For the same period the Germans had prepared a new U-boat fleet and novel tactics which, though we should have eventually destroyed them, might well have carried anti-U-boat warfare back to the high peak days of 1942. Therefore we must rejoice and give thanks, not only for our preservation when we were all alone, but for our timely deliverance from new suffering, new perils not easily to be measured.

I wish I could tell you tonight that all our toils and troubles were over. Then indeed I could end my five years' service happily, and if you thought that you had had enough of me and that I ought to be put out to grass, I tell you I would take it with the best of grace. But, on the contrary, I must warn you, as I did when I began this five years' task - and no one knew then that it would last so long - that there is still a lot to do, and that you must be prepared for further efforts of mind and body and further sacrifices to great causes if you are not to fall back into the rut of inertia, the confusion of aim, and the craven fear of being great. You must not weaken in any way in your alert and vigilant frame of mind. Though holiday rejoicing is necessary to the human spirit, yet it must add to the strength and resilience with which every man and woman turns again to the work they have to do, and also to the outlook and watch they have to keep on public affairs.

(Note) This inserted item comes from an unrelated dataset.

["Al", 0.3413, 0.3551, 0.7437], ["N", 0.0007, 0.3217, 0.7437], ["Al", 0.8337, 0.5043, 0.9411], ["Al", 0.8564, 0.3783, 0.8834], ["Al", 0.531, 0.3756, 0.7033], ["O", 0.1557, 0.5195, 0.6969], ["O", 0.6991, 0.3541, 0.6517], ["Al", 0.6418, 0.0995, 0.8469], ["Sc", 0.4688, 0.1845, 0.8801], ["Al", 0.723, 0.7427, 0.781], ["Al", 0.8058, 0.1735, 0.7276], ["O", 0.4883, 0.1193, 0.9189], ["O", 0.3311, 0.1477, 0.9556], ["O", 0.8709, 0.6732, 0.9567], ["O", 0.5925, 0.578, 0.791], ["Al", 0.3451, 0.9854, 0.9392], ["Al", 0.9572, 0.1623, 0.8709], ["Al", 0.4125, 0.6663, 0.8511], ["Al", 0.2203, 0.698, 0.936], ["O", 0.6272, 0.9618, 0.9207], ["O", 0.9849, 0.9718, 0.9592], ["Al", 0.2304, 0.0355, 0.7312], ["O", 0.1392, 0.8818, 0.7505], ["O", 0.191, 0.0399, 0.7998], ["Al", 0.7952, 0.8834, 0.7308], ["Al", 0.4944, 0.3319, 0.9418], ["N", 0.6661, 0.3517, 0.9563], ["Al", 0.1136, 0.9919, 0.871], ["O", 0.8085, 0.8848, 0.805], ["O", 0.289, 0.6528, 0.6522], ["O", 0.1743, 0.1687, 0.7453], ["N", 0.3508, 0.9545, 0.7142], ["N", 0.3284, 0.52, 0.7453], ["Sc", 0.1495, 0.1535, 0.9253], ["Al", 0.0163, 0.8368, 0.9421], ["Al", 0.6564, 0.2063, 0.6735], ["O", 0.8539, 0.2866, 0.9174], ["Al", 0.469, 0.8693, 0.7947], ["O", 0.9595, 0.1163, 0.9088], ["Sc", 0.341, 0.533, 0.6775], ["O", 0.0608, 0.9274, 0.909], ["Al", 0.3451, 0.9988, 0.6738], ["O", 0.4365, 0.8196, 0.756], ["N", 0.1684, 0.8866, 0.8508], ["N", 0.5234, 0.0185, 0.6595], ["O", 0.8406, 0.6793, 0.6506], ["O", 0.0227, 0.1711, 0.693], ["O", 0.9914, 0.9973, 0.651], ["Al", 0.4988, 0.1092, 0.7309], ["Al", 0.9969, 0.3239, 0.7856], ["Al", 0.6286, 0.3674, 0.8359], ["O", 0.6605, 0.1539, 0.7491], ["O", 0.1482, 0.0254, 0.6978], ["O", 0.3156, 0.8826, 0.7919], ["O", 0.8042, 0.1351, 0.9633], ["N", 0.1736, 0.829, 0.9556], ["N", 0.5063, 0.7195, 0.6959], ["Al", 0.0416, 0.1892, 0.7309], ["O", 0.2425, 0.6642, 0.8547], ["Al", 0.1356, 0.6471, 0.6723], ["O", 0.526, 0.411, 0.7405], ["Al", 0.4712, 0.7023, 0.7355], ["Sc", 0.6651, 0.6816, 0.6744], ["Al", 0.1531, 0.5035, 0.7368], ["Al", 0.3605, 0.3503, 0.8779], ["Al", 0.0093, 0.3683, 0.9401], ["O", 0.2625, 0.1462, 0.8863], ["O", 0.3542, 0.7029, 0.96], ["O", 0.8565, 0.1601, 0.6505], ["Al", 0.5184, 0.8505, 0.9505], ["Al", 0.6117, 0.444, 0.7748], ["O", 0.1844, 0.3326, 0.6538], ["N", 0.6822, 0.2686, 0.8624], ["O", 0.4901, 0.3569, 0.9044], ["O", 0.8522, 0.3487, 0.7948], ["Al", 0.15, 0.4761, 0.8397], ["O", 0.4531, 0.7211, 0.8137], ["O", 0.4567, 0.4442, 0.9609], ["N", 0.5635, 0.2803, 0.7977], ["O", 0.8819, 0.0539, 0.7446], ["Al", 0.1889, 0.4505, 0.8909], ["O", 0.4981, 0.5422, 0.6513]]}, "definitions": "The barrier for holes is the channel's valence edge less the insulator's, and that for electrons is the insulator's conduction edge less the channel's. By our own rule, the glass's valence edge passes over one filled level for every 20 anions, which in oxides usually puts it 0.2 to 0.7 eV under the highest, and with nitrogen can put it further. Its conduction edge passes over up to as many empty levels that are spread over fewer than ten atoms.", "run_times": ["r²SCAN and HSE06 on the channel's crystal (4 atoms): 11 s on 16 vCPUs (Intel Xeon).", "melt, quench and vibrations of the glass with PET-MAD, 6 runs (130 atoms): 1,307 to 3,997 s each on 4 vCPUs (AMD EPYC, Intel Xeon).", "r²SCAN relaxation of the glass in the DFT code, 6 runs (130 atoms): 165 to 505 s each on 16 vCPUs (Intel Xeon).", "levels of the glass in the DFT code, once with HSE06 and twice with dielectric-dependent PBE0, 6 runs (130 atoms): 205 to 364 s each on 16 vCPUs (AMD EPYC, Intel Xeon).", "melt and quench of the insulator on the channel with PET-MAD, 10 runs (306 atoms): 1,041 to 4,025 s each on 16 vCPUs (AMD EPYC, Intel Xeon).", "r²SCAN relaxation of the stack in the DFT code, 10 runs (396 atoms): 287 to 646 s each on 16 vCPUs (AMD EPYC, Intel Xeon)."]}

On the continent of Europe we have yet to make sure that the simple and honourable purposes for which we entered the war are not brushed aside or overlooked in the months following our success, and that the words 'freedom', 'democracy' and 'liberation' are not distorted from their true meaning as we have understood them. There would be little use in punishing the Hitlerites for their crimes if law and justice did not rule, and if totalitarian or police governments were to take the place of the German invaders. We seek nothing for ourselves. But we must make sure that those causes which we fought for find recognition at the peace table in facts as well as words, and above all we must labour that the world organisation which the United Nations are creating at San Francisco does not become an idle name, does not become a shield for the strong and a mockery for the weak. It is the victors who must search their hearts in their glowing hours, and be worthy by their nobility of the immense forces that they wield.

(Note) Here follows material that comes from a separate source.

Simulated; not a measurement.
{"subject": "Segregation of C as an interstitial to the metastable form of the coincidence interface of Al-terminated θ-CuAl2(001) with N-terminated WC-type TaN(0001)", "series": ["Guests as interstitials at the metastable form of the coincidence interface of Al-terminated θ-CuAl2(001) with N-terminated WC-type TaN(0001), in which the guest changes", "C as an interstitial at the interfaces of CuAl2 (θ phase), in which the other material or the faces that meet changes"], "method": "Plane-wave PAW r²SCAN, at a cutoff of 510 eV, with no spin–orbit coupling, zero-point energy or entropy. The periodic cell has 210 sites and one guest for every 1.08 nm² of the interface, 8.5 Å from its images. Its size is fixed, and its second interface, whose atoms are held, is 13.9 Å away across the CuAl2. The learned potential PET-MAD proposed forms at the interface from 66 starts. r²SCAN relaxed 6 of those forms, mostly the likeliest to be lowest. The perfect crystal, in a cell of 96 sites, was searched likewise. Throughout, the perfect crystal included, the guest is an added atom. It may prefer another sort of site, which isn't compared here. A guest beside a vacancy wasn't tried, and a large one may lie lower there. Nor was it tried on the sites of the TaN or inside that, where it may lie lower. Relaxations ran to 0.015 eV/Å, looser than the program's default, on 4 k-points with a Gaussian smearing of 0.25 eV. Each energy is a single point on 24 k-points, at a smearing of 0.15 eV, with a search for lower electronic states, extrapolated to no smearing. In those the program solves a few k-points and interpolates to the rest, which isn't its default, and the search's trials take a coarser mesh. The other cells' meshes are about as dense. The other methods are such single points on r²SCAN's lowest structures, scaled to their own volume of CuAl2: PBEsol (480 eV, lengths × 1.0011) and RPBE (480 eV, lengths × 1.0199). Neighbours are an element's atoms up to 1.25 times as far as its nearest. A Bader charge is left out where the program warned that the basins are ill-defined. A segregation energy is a form's energy less that of the guest's lowest form in the perfect crystal, so a negative one means that the interface binds it. Whether the guest would dissolve or precipitate isn't tested.", "known_errors": "In our tests on 6 cases at interfaces, twice the area moved the lowest segregation energy by 0.04 eV on average (8% of the mean size, and at most 0.11 eV), and the change in the work of separation by 0.07 eV on average (8% of the mean size, and at most 0.18 eV). Harder searches on other potentials found a form over 0.05 eV lower, in the bulk or at the interface, in none of 20 random cases, and on the faces in 4 of 20. None of those tests had a compound wire or SiO2.", "lab_check": "Too few measurements could be compared to pass or fail our segregation energies at interfaces. Against the only one, a loosely measured enthalpy at Al's interface with Al₂O₃, r²SCAN bound the guest too weakly, by 57% of the measured size.", "clean_interface": {"method": "r²SCAN", "surface_cells_of_wire_and_partner": [3, 15], "angle_between_their_shortest_lattice_vectors_deg": 15.0, "wire_strain_percent": 0, "partner_principal_strains_percent": [0.1, -3.7], "wire_thickness_A": 13.9, "partner_thickness_A": 9.8, "wire_atoms_in_a_full_layer": 18, "wire_atoms_added_at_the_interface": 15, "wires_outer_layers": [{"atoms": 14, "spacing_from_the_partners_first_layer_A": 1.09}], "pairs_across_the_interface": {"Al-N": {"shortest_A": 1.87, "within_2.3_A": {"pairs_per_nm2": 38.9, "mean_A": 1.99}}, "Al-Ta": {"shortest_A": 2.94, "within_3.49_A": {"pairs_per_nm2": 38.9, "mean_A": 3.05}}, "Cu-N": {"shortest_A": 3.08}, "Cu-Ta": {"shortest_A": 4.49}}, "work_of_separation_J_m2": 5.51, "parted_face": "The faces keep the interface's own arrangement or number of atoms, so they aren't both perfect.", "work_of_adhesion_against_a_perfect_face_J_m2": 4.86, "work_of_parting_one_layer_within_the_wire_J_m2": 2.47, "doubts": ["Some of these results are doubtful; see the notes after them."], "found_by": "learned potentials' searches over translations and the number of the wire's formula units, with the lowest forms relaxed in r²SCAN. The orientation and termination were chosen, and the interface was kept sharp.", "notes_on_the_results": {"doubts": ["In r²SCAN a further search found a slab that is 0.02 J/m² lower (0.5% of the work of adhesion), so this form may be metastable."]}}, "doubts": ["Some of these results are doubtful; see the notes after them."], "in_the_perfect_crystal": [{"form": "interstitial", "r²SCAN": {"nearest_site_of_the_clean_cell_A": 1.79, "guest_to_neighbours_A": {"Al": [1.95, 1.95, 1.96, 1.96]}, "guest_Voronoi_volume_A3": 10.8, "largest_move_of_the_host_A": 0.16, "guest_Bader_charge_e": -2.75}}], "at_the_interface": [{"form": "interstitial, 4.0 Å from the plane", "such_places_per_nm2": 0.93, "r²SCAN": {"nearest_site_of_the_clean_cell_A": 1.79, "guest_to_neighbours_A": {"Al": [1.98, 2.06, 2.09, 2.11, 2.12, 2.15]}, "guest_Voronoi_volume_A3": 9.1, "largest_move_of_the_host_A": 0.23, "guest_Bader_charge_e": -3.43, "segregation_energy_eV": -0.43}}, {"form": "interstitial, 2.1 Å from the plane", "such_places_per_nm2": 0.93, "r²SCAN": {"nearest_site_of_the_clean_cell_A": 1.28, "guest_to_neighbours_A": {"Al": [1.95, 2.03, 2.05, 2.07, 2.13]}, "guest_Voronoi_volume_A3": 10.2, "largest_move_of_the_host_A": 0.7, "segregation_energy_eV": -0.42}}, {"form": "interstitial, 1.8 Å from the plane", "such_places_per_nm2": 0.93, "r²SCAN": {"nearest_site_of_the_clean_cell_A": 1.64, "guest_to_neighbours_A": {"Al": [1.92, 2.0, 2.03, 2.17], "Cu": [2.01, 2.08]}, "guest_Voronoi_volume_A3": 8.7, "largest_move_of_the_host_A": 0.32, "segregation_energy_eV": -0.25}}, {"form": "interstitial, 2.0 Å from the plane", "such_places_per_nm2": 0.93, "r²SCAN": {"nearest_site_of_the_clean_cell_A": 1.21, "guest_to_neighbours_A": {"Al": [1.95, 2.13, 2.13, 2.41], "Cu": [1.99, 2.12]}, "guest_Voronoi_volume_A3": 9.7, "largest_move_of_the_host_A": 0.81, "segregation_energy_eV": -0.15}}, {"form": "interstitial, 2.0 Å from the plane", "such_places_per_nm2": 0.93, "r²SCAN": {"nearest_site_of_the_clean_cell_A": 1.25, "guest_to_neighbours_A": {"Al": [1.93, 2.01, 2.03, 2.03], "Cu": [2.15]}, "guest_Voronoi_volume_A3": 10.0, "largest_move_of_the_host_A": 0.7, "segregation_energy_eV": -0.14}}, {"form": "interstitial, 1.8 Å from the plane", "such_places_per_nm2": 0.93, "r²SCAN": {"nearest_site_of_the_clean_cell_A": 1.19, "guest_to_neighbours_A": {"Al": [1.91, 1.94, 1.99, 2.05, 2.12]}, "guest_Voronoi_volume_A3": 9.7, "largest_move_of_the_host_A": 0.75, "guest_Bader_charge_e": -3.17, "segregation_energy_eV": -0.04}}], "lowest_form": {"segregation_energy_eV": {"r²SCAN": -0.43, "PBEsol": -0.54, "RPBE": -0.38}, "agreement": "The methods agree on the sign. In r²SCAN, PBEsol and RPBE the interface binds the guest. They span 0.16 eV, or 30% of the largest."}, "cohesion": {"method": "The cell is parted between its two materials by 13 Å of vacuum, with a dipole correction, and relaxed. The change in the work of separation is the guest's energy on the faces less that in its lowest form at the interface (Rice and Wang's measure), so a positive one strengthens it and a negative one embrittles it. This is ideal brittle parting, with no plasticity, and it matters only as far as the guest gathers there. r²SCAN relaxed 8 of the potential's forms on the faces. The two materials stay joined at the cell's second interface.", "lab_check": "This sort missed its lab check, of the sign of a guest's effect on adhesion. With the guest in the lowest form that counted on either face, r²SCAN (in some cases r²SCAN+rVV10) had the right sign in 12 of 13 cases where it lowers a measured adhesion, and in 6 of 11 where it raises one (3 of 11 before we found values on oxides' faces unsound, and stopped counting them). With the guest kept on the wire's face those were 9 of 13 and 9 of 11. Most of the measurements are loose, and a bare face can be far more reactive than a real one.", "doubts": ["Some of these results are doubtful; see the notes after them."], "with_the_guest_on_the_face_of_the_wire": {"form": "added, in the outermost plane of the face of CuAl2", "r²SCAN": {"guest_to_neighbours_A": {"Al": [1.99, 1.99, 2.01, 2.03], "Cu": [2.31]}, "largest_move_of_the_host_A": 0.55, "guest_Bader_charge_e": -2.91, "change_in_work_function_eV": -0.14, "segregation_energy_eV": -0.66}, "change_in_work_of_separation_eV_per_guest": {"r²SCAN": -0.23, "PBEsol": -0.13, "RPBE": -0.15}, "at_this_coverage": {"r²SCAN": {"J_m2": -0.03, "percent_of_the_clean_work": -0.6}}, "agreement": "The methods agree on the sign. In r²SCAN, PBEsol and RPBE it lowers the work of this parting, which may not be the easiest. They span 0.10 eV, or 43% of the largest."}, "with_the_guest_on_the_face_of_the_other_material": {"form": "added, 0.4 Å beyond the outermost plane of the face of TaN", "r²SCAN": {"guest_to_neighbours_A": {"N": [1.39, 1.39, 1.39]}, "largest_move_of_the_host_A": 1.5, "guest_Bader_charge_e": 1.2, "change_in_work_function_eV": -0.2, "segregation_energy_eV": -0.29}, "change_in_work_of_separation_eV_per_guest": {"r²SCAN": 0.14, "PBEsol": -0.09, "RPBE": 0.38}, "at_this_coverage": {"r²SCAN": {"J_m2": 0.02, "percent_of_the_clean_work": 0.4}}, "agreement": "The methods disagree on the sign. In PBEsol it lowers the work of this parting, which may not be the easiest. In r²SCAN and RPBE it raises the work of this parting, which may not be the easiest. They span 0.47 eV, or 124% of the largest."}, "notes_on_the_results": {"doubts": ["Relaxed again without the guest, the host of the form on the CuAl2 ends in another form, 0.80 eV below the clean parted cell in r²SCAN. The guest's energies there count from that host. If it takes that form only once the guest has gone, they're too high by as much.", "A form on the faces that relaxed about 0.4 eV lower isn't counted, since in it the host slid or rebuilt.", "The host's moves on the faces count from a stored cell, which moves by up to 1.5 Å with no guest.", "The clean CuAl2 parts more easily within itself, so this isn't where the joint would break, and its own atoms may also gain by staying on the other face.", "In r²SCAN the parted cell without a guest has another form that is 0.21 J/m² lower, or 4% of the clean work of separation. So its faces are metastable, and the value of a guest that disturbs them is unsure by up to about 1.4 eV."]}}, "structure": {"about": "The lowest form at the interface, relaxed in r²SCAN, in Å, from the guest outwards. The interface is normal to z.", "cell": [[6.001, 6.001, 0.0], [-12.001, 6.001, 0.0], [1.547, -1.258, 23.651]], "atoms": "C 0.00 0.00 0.00; Al 1.06 -1.18 1.18; Al -1.19 1.12 -1.26; Al 1.73 0.36 -1.13; Al -1.72 -0.30 1.18; Al 0.26 1.75 1.16; Al -0.49 -1.86 -0.97; Cu -2.22 -0.88 -2.38; Cu 0.77 2.18 -2.48; Al -0.09 0.09 3.41; Cu -1.11 -2.96 1.37; Cu -2.35 2.33 1.08; Al 3.09 1.23 1.19; Al -0.18 0.21 -3.64; Cu 3.64 -0.83 0.09; Cu 0.84 -3.74 0.14; Al -0.18 3.99 -1.06; Al 2.80 -2.84 -1.15; Cu 2.82 -2.76 1.37; Al -4.06 -0.02 -1.01; Al 2.78 3.02 -1.26; Al 1.74 -1.79 -3.50; Al 2.72 -0.75 3.34; Al 0.73 -2.72 3.35; Al 1.90 2.05 3.41; Al -2.06 -1.94 3.40; Cu 3.70 -0.81 -2.34; Cu -4.21 0.23 1.48; Cu 0.80 -3.81 -2.29; Cu -0.30 4.27 1.45; Al -3.08 3.10 -1.19; Al -3.79 -2.20 1.20; Al -0.95 2.91 3.40; Al -2.91 0.93 3.42; Al 2.66 1.05 -3.71; Al -1.30 -3.01 -3.36; N 1.53 0.45 4.49; N -0.46 -1.54 4.49; N -1.28 1.27 4.47; Al -3.18 1.16 -3.49; Al -1.25 3.14 -3.55; Al 4.76 1.20 -1.08; Cu -2.20 -0.75 -4.78; Al -5.06 2.12 0.36; Cu -2.15 5.08 0.13; Cu 0.72 2.36 -4.98; N 2.34 -2.35 4.47; N 0.74 3.24 4.49; N -3.24 -0.77 4.49; Al -0.08 -1.79 -5.48; Al -4.33 -1.70 -3.46; Cu 5.24 -2.41 1.33; Al 5.79 0.13 1.22; Al 2.57 -5.19 1.25; Al 4.72 1.29 3.38; Cu -5.20 2.09 -2.18; Cu -2.23 5.14 -2.32; Al -4.87 -1.14 3.44; Al 5.72 -1.81 -1.09; Ta 1.13 -1.14 5.94; Cu 0.85 -3.93 -4.68; Cu 3.81 -1.04 -4.75; Al 3.68 -3.66 3.37; Ta 0.33 1.66 5.95; Ta -1.67 -0.34 5.95; N 4.31 -0.35 4.45; N 0.34 -4.32 4.45; N 3.53 2.45 4.49; Cu -4.39 4.40 0.80; Al -1.09 1.00 -6.23; N -2.01 4.08 4.54; N -4.08 2.00 4.54; Al 4.75 -2.95 -3.37; Al 2.83 -4.82 -3.45; Al -5.57 1.62 3.38; Al 5.85 0.03 -3.36; Al 5.60 -1.53 3.48; Ta 3.13 0.85 5.94; Ta -0.86 -3.14 5.95; Al -2.92 -2.92 -5.48; Al -4.30 4.16 -3.37; Ta -2.49 2.48 5.92; Al -6.22 0.12 -3.34; Al -3.16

We must never forget that beyond all lurks Japan, harassed and failing but still a people of a hundred millions, for whose warriors death has few terrors. I cannot tell you tonight how much time or exertions or what exertions will be required to compel the Japanese to make amends for their odious treachery and cruelty. We - like China, so long undaunted - have received horrible injuries from them ourselves, and we are bound by the ties of honour and fraternal loyalty to the United States to fight this great war at the other end of the world at their side without flagging or failing. We must remember that Australia and New Zealand and Canada were and are all directly menaced by this evil Power. They came to our aid in our dark times, and we must not leave unfinished any task which concerns their safety and their future. I told you hard things at the beginning of these last five years; you did not shrink, and I should be unworthy of your confidence and generosity if I did not still cry: Forward, unflinching, unswerving, indomitable, till the whole task is done and the whole world is safe and clean.